In the realm of Python, I examined three TTS solutions: gTTS API, pyttsx3, and Mozilla TTS. The gTTS API offers flexibility in preprocessing and tokenizing text, supporting multiple languages with customizable accents. However, it necessitates internet access due to its API nature. Conversely, pyttsx3 provides greater customization options but lacks the naturalness of gTTS. Mozilla TTS, while high-quality and offline-capable, requires research for voice training and personal selection of voice engine. These assessments have equipped us with a comprehensive understanding of TTS tools, which I determined that Mozilla TTS is the best option among all. I also made backup plans for the case of C++ and found TTS engines that fit that approach.
In parallel, I delved into the mathematical underpinnings of cosine similarity for posture analysis. It offers scale-invariance and angular similarity comparison, making it apt for body pose analysis. The critical decision to set a similarity threshold, possibly ranging from 80% to 90%, emerged as a key design consideration. This threshold will be pivotal in assessing whether two postures are sufficiently similar or dissimilar. By thoroughly understanding these design tradeoffs, we are better equipped to make informed choices in developing our posture analysis system, balancing accuracy, and flexibility to accommodate varying body sizes and orientations.

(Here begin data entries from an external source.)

At the r2SCAN+rVV10 level, orthorhombic ScInZnSe$_3$ (Cmcm) (+1% biaxial strain in the (010) plane) shows an energy relative to the unstrained cell of 1.349 meV/atom and a mean in-plane stress, positive in tension of 0.883 GPa.
At the DFT-LDA level, orthorhombic CaAg$_2$GeS$_4$ (I222) (+1.5% uniaxial strain along [100]) shows an energy relative to the unstrained cell of 0.886 meV/atom and a uniaxial stress, positive in tension of 0.902 GPa.
According to MEAM (force field), ω-Ti (+0.75% uniaxial strain along [0001]) has an energy relative to the unstrained cell of 0.525 meV/atom and a uniaxial stress, positive in tension of 1.270 GPa.
At the GGA-PBEsol level, monoclinic SrH$_2$PbO$_2$BrCl (Cm) (+3% uniaxial strain along [100], other dimensions held) shows an energy relative to the unstrained cell of 2.350 meV/atom and a uniaxial stress, positive in tension of 1.305 GPa.
According to GGA-PBEsol, tetragonal In$_2$GaP$_2$As (I$\bar{4}$m2) (+3% biaxial strain in the (001) plane, other dimensions held) has an energy relative to the unstrained cell of 18.69 meV/atom and a mean in-plane stress, positive in tension of 3.897 GPa.
At the vdW-DF3-opt2 level, tetragonal In$_2$Al$_2$SbAs$_3$ (P$\bar{4}$m2) (-0.75% uniaxial strain along [001]) shows an energy relative to the unstrained cell of 0.253 meV/atom and a uniaxial stress, positive in tension of -0.362 GPa.
At the GGA-PBEsol level, LiNbO3-type MgTiO$_3$ (R3c) (-1% uniaxial strain along [11-20]) shows an energy relative to the unstrained cell of 0.769 meV/atom and a uniaxial stress, positive in tension of -2.405 GPa.
According to vdW-DF2, monoclinic Hf$_3$N$_4$ (C2/m) (-1.5% biaxial strain in the (001) plane) has an energy relative to the unstrained cell of 7.501 meV/atom and a mean in-plane stress, positive in tension of -5.786 GPa.
According to PET-OMat-S (machine-learned potential), trigonal Rh$_2$In$_3$ (P$\bar{3}$m1) (-2.4% uniaxial strain along [0001], other dimensions held) has an energy relative to the unstrained cell of 7.492 meV/atom and a uniaxial stress, positive in tension of -5.398 GPa.
According to PET-MAD-S 1.6 (machine-learned potential), triclinic CdHg$_5$S$_2$Se$_4$ (P1) (-0.5% biaxial strain in the (001) plane) has an energy relative to the unstrained cell of 0.243 meV/atom and a mean in-plane stress, positive in tension of -0.307 GPa.
At the GGA-PBEsol level, GaAl3N4 (R-3m) (-1.5% uniaxial strain along [1-100]) shows an energy relative to the unstrained cell of 3.220 meV/atom and a uniaxial stress, positive in tension of -8.005 GPa.
According to MACE-MPA-0 (machine-learned potential), orthorhombic Y$_4$AsBiSb$_2$ (Cmmm) (-1.2% biaxial strain in the (001) plane) has an energy relative to the unstrained cell of 3.044 meV/atom and a mean in-plane stress, positive in tension of -1.422 GPa.
According to DFT-LDA, orthorhombic Sc$_4$Se$_3$SCl$_4$ (Fmm2) (+2% biaxial strain in the (001) plane, other dimensions held) has an energy relative to the unstrained cell of 8.188 meV/atom and a mean in-plane stress, positive in tension of 2.766 GPa.
At the r2SCAN+D3(BJ) level, orthorhombic AuC$_2$N$_3$ (Cmcm) (+1.2% biaxial strain in the (001) plane) shows an energy relative to the unstrained cell of 0.423 meV/atom and a mean in-plane stress, positive in tension of 0.402 GPa.
According to PET-MAD-S 1.6 (machine-learned potential), rhombohedral HgGa$_4$P$_4$Se (R3m) (-0.75% biaxial strain in the (0001) plane) has an energy relative to the unstrained cell of 1.214 meV/atom and a mean in-plane stress, positive in tension of -1.199 GPa.
At the vdW-DF-cx level, tetragonal Ge$_2$Si (I$\bar{4}$m2) (+3% shear strain between [001] and [110]) shows an energy relative to the unstrained cell of 4.009 meV/atom and a shear stress of 1.923 GPa.
At the DFT-LDA level, CdHg5Te6 (P3m1) (+1.6% uniaxial strain along [0001], other dimensions held) shows an energy relative to the unstrained cell of 1.958 meV/atom and a uniaxial stress, positive in tension of 1.162 GPa.
According to r2SCAN+SOC, CsRb2BiF6 (R3) (-0.5% biaxial strain in the (0001) plane) has an energy relative to the unstrained cell of 0.185 meV/atom and a mean in-plane stress, positive in tension of -0.233 GPa.
According to r2SCAN+D3(BJ), rhombohedral KNa$_2$LaI$_6$ (R3) (+1.5% biaxial strain in the (0001) plane) has an energy relative to the unstrained cell of 1.130 meV/atom and a mean in-plane stress, positive in tension of 0.286 GPa.
At the PET-OMat-S (machine-learned potential) level, tetragonal Ta$_2$Si$_3$C$_4$Ge (I$\bar{4}$m2) (-4.5% biaxial strain in the (110) plane) shows an energy relative to the unstrained cell of 29.46 meV/atom and a mean in-plane stress, positive in tension of -7.744 GPa.
According to PBEsol+D3(BJ), trigonal AcScTeO$_6$ (P312) (-1% uniaxial strain along [0001]) has an energy relative to the unstrained cell of 0.472 meV/atom and a uniaxial stress, positive in tension of -1.053 GPa.
At the r2SCAN+rVV10+SOC level, Na2LaBiTeS3 (Pm) (+1% uniaxial strain along [001], other dimensions held) shows an energy relative to the unstrained cell of 0.611 meV/atom and a uniaxial stress, positive in tension of 0.731 GPa.
At the MACE-MPA-0 (machine-learned potential) level, Ca4AsSbO (I4mm) (+1.6% biaxial strain in the (100) plane, other dimensions held) shows an energy relative to the unstrained cell of 4.251 meV/atom and a mean in-plane stress, positive in tension of 1.672 GPa.
At the r²SCAN level, BaHfP2O8 (P-3m1) (-1.5% biaxial strain in the (0001) plane) shows an energy relative to the unstrained cell of 5.052 meV/atom and a mean in-plane stress, positive in tension of -3.636 GPa.
At the MACE-MPA-0 (machine-learned potential) level, stannite-type Cu$_2$ZnGeSe$_4$ (+2% biaxial strain in the (001) plane, other dimensions held) shows an energy relative to the unstrained cell of 6.829 meV/atom and a mean in-plane stress, positive in tension of 2.314 GPa.
At the r²SCAN level, tetragonal Y$_2$ScInN$_4$ (P4mm) (+2% biaxial strain in the (001) plane) shows an energy relative to the unstrained cell of 9.945 meV/atom and a mean in-plane stress, positive in tension of 5.887 GPa.
According to rigid-ion Morse (force field), two-layer pseudowollastonite (CaSiO$_3$) (+2% biaxial strain in the (001) plane) has an energy relative to the unstrained cell of 2.382 meV/atom and a mean in-plane stress, positive in tension of 1.337 GPa.
According to r2SCAN+D3(BJ), Ca3MgO4 (Cmmm) (-1.6% uniaxial strain along [001]) has an energy relative to the unstrained cell of 2.094 meV/atom and a uniaxial stress, positive in tension of -3.365 GPa.
At the PET-MAD-S 1.6 (machine-learned potential) level, rhombohedral AcKSe$_2$ (R$\bar{3}$m) (-1% biaxial strain in the (0001) plane) shows an energy relative to the unstrained cell of 1.626 meV/atom and a mean in-plane stress, positive in tension of -0.778 GPa.
According to r2SCAN+D3(BJ)-ATM, CuAl3P2Se2 (P-4m2) (+2% biaxial strain in the (001) plane) has an energy relative to the unstrained cell of 5.717 meV/atom and a mean in-plane stress, positive in tension of 2.161 GPa.
At the GFN1-xTB (tight binding) level, trigonal SnSi$_5$ (P3m1) (-1.5% biaxial strain in the (0001) plane) shows an energy relative to the unstrained cell of 5.285 meV/atom and a mean in-plane stress, positive in tension of -2.373 GPa.
At the EAM (force field) level, hcp Co (+4.5% shear strain between [1-100] and [0001]) shows an energy relative to the unstrained cell of 4.411 meV/atom and a shear stress of 2.840 GPa.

Calculated properties

## W2Nb (Cmcm), -2.4% biaxial strain in the (100) plane
r²SCAN results
remark: without LO-TO splitting
highest zone-center phonon: 278 cm⁻¹

## MoCo3N4 (Pmn2_1)
r²SCAN results
density of states within about 0.4 eV of the Fermi level: 0.564 states/eV per atom

## ZnPt2ScLa (I-4m2), (001) biaxial strain, ε = -3%
HSEsol results
volume: 19.7 Å³ per atom

## anti-ThCr2Si2-type BiEr2O2
GGA-PBEsol results
volume: 19.9 Å³ per atom

## NiMn3Lu2Ge4 (C222)
HSE results
remark: doubtful
formation energy: -0.49 eV per atom

## HgRb4P2 (R-3m)
r²SCAN results
volume: 40.2 Å³ per atom

## AlMo2W (P4_2/mmc)
HSE results
calculated band gap: 0.00 eV

## Ti3W3Al2C4 (P-3m1)
HSE results
density of states within about 0.4 eV of the Fermi level: 0.318 states/eV per atom

## GeSi4C5 (I-4)
mBJ results
remark: doubtful
electron effective mass: 0.33 electron masses

## FeMnB2 (Amm2), (001) biaxial strain, ε = +4.5%
HSE results
density of states within about 0.2 eV of the Fermi level: 0.269 states/eV per atom
spin polarisation near the Fermi level: -10.42 %
largest spin moment on one atom: 3.270 μB
energy relative to the unstrained cell: 43.92 meV/atom
mean in-plane stress, positive in tension: 16.28 GPa

## Ga5N3As2 (R3m), lattice fixed to that of Ga5N3P2
r²SCAN results
calculated band gap: 0.00 eV

## LaLiSTe (P3m1)
MACE-MPA-0 (machine-learned potential) results
lowest optical phonon at the zone centre (negative if imaginary): 75.61 cm⁻¹

## Cu2Cs2Cl2IBr (Amm2)
GGA-PBEsol results
volume: 30.5 Å³ per atom

## ZnCd2MgTe4 (Pmm2)
r²SCAN results
lattice constant a: 4.533 Å
lattice constant b: 9.100 Å
lattice constant c: 6.423 Å
density: 5.170 g/cm³
mean distance to the nearest neighbour: 2.735 Å

## InY2Se (R-3m)
r²SCAN results
density: 5.790 g/cm³
mean distance to the nearest neighbour: 2.951 Å
lattice constant a: 3.982 Å
lattice constant c: 23.28 Å
mean distance from the Y site to its 3 nearest neighbours: 2.890 Å

## Al2RbKSe4 (Pm), lattice fixed to that of KRbAl2S4
evGW0@r2SCAN results
calculated band gap: 4.69 eV

## zinc-blende HgSe, ε_[111] = -0.5%, uniaxial
DFT-LDA results
energy relative to the unstrained cell: 0.129 meV/atom
uniaxial stress, positive in tension: -0.296 GPa

## SnCa4P (P4/mmm)
r²SCAN results
lattice constant a: 5.074 Å
lattice constant c: 7.192 Å
density: 2.780 g/cm³
mean distance to the nearest neighbour: 3.071 Å
mean distance from Sn to its 8 nearest neighbours: 3.170 Å

## BiLu2AsO8 (C2)
r²SCAN results
density: 8.734 g/cm³
mean distance to the nearest neighbour: 1.922 Å
lattice constant a: 7.202 Å
lattice constant b: 11.04 Å
lattice constant c: 5.061 Å
β of the conventional cell: 133.9 °

## Sn4AgCo (P4/mmm), lattice fixed to that of CoCuSn4
mBEEF results
density of states within about 0.2 eV of the Fermi level: 0.383 states/eV per atom

## Cu4Zn2SiGeS8 (Pm), on the lattice of Cu4Cd2SiGeS8
BEEF-vdW results
calculated band gap: 0.71 eV

## ZnCsRbO2 (I4mm)
GW (G0W0@HSE06) results
calculated smallest direct gap: 4.374 eV

## K2AuF (R-3m), on the lattice of Rb2AuF
r²SCAN results
mean distance to the nearest neighbour: 3.019 Å
mean distance from the K site to its 3 nearest neighbours: 2.900 Å

## WAs2 (P-6m2)
SCAN results
volume: 18.7 Å³ per atom

## Ca2SnBi (P4/mmm)
PET-OMat-S (machine-learned potential) results
volume: 29.8 Å³ per atom

## CdMgSr4P2As2 (Pm)
r²SCAN results
hole mass (harmonic mean over directions): 0.361 m_e

## BeZn4S3Te2 (R3m), -2% biaxial strain in the (10-10) plane
HSE results
volume: 21.9 Å³ per atom

## InIr2Y2 (Immm), (100) biaxial strain, ε = +1.5%
GGA-PBEsol results
lowest optical phonon at the zone centre (negative if imaginary): 81.24 cm⁻¹

## Mo2W2S7Se (P3m1), (0001) biaxial strain, ε = +1.5%
PET-OMAD-S+D3(BJ) (machine-learned potential) results
lowest optical phonon at the zone centre (negative if imaginary): 22.28 cm⁻¹

## PtCoF6 (R-3), external pressure of 3 GPa
PBEsol+DMFT results
calculated band gap: 2.47 eV

## RbCs2P (Fm-3m)
vdW-DF3-opt1 results
formation energy: -0.24 eV per atom

## InBr (Cmcm)
SevenNet-l3i5 (machine-learned potential) results
volume: 34.4 Å³ per atom
lab value: volume = 32.67 Å³/atom (diffraction)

The comprehensive evaluation of TTS tools has provided insights into the advantages and disadvantages of each option, enabling us to make an informed choice aligning with our project’s goals. These efforts represent significant progress toward the successful execution of our project, empowering us to make well-informed design decisions moving forward.
ABET: For consine similarity, I extracted the concept from 18-290 and 18-202 in terms of vector comparision and algebra.
For Python coding perspective, I took it from previous CS courses taken and my personal experience with Python. I researched on TTS packages this week through looking at github developing docs and developer websites about those concepts.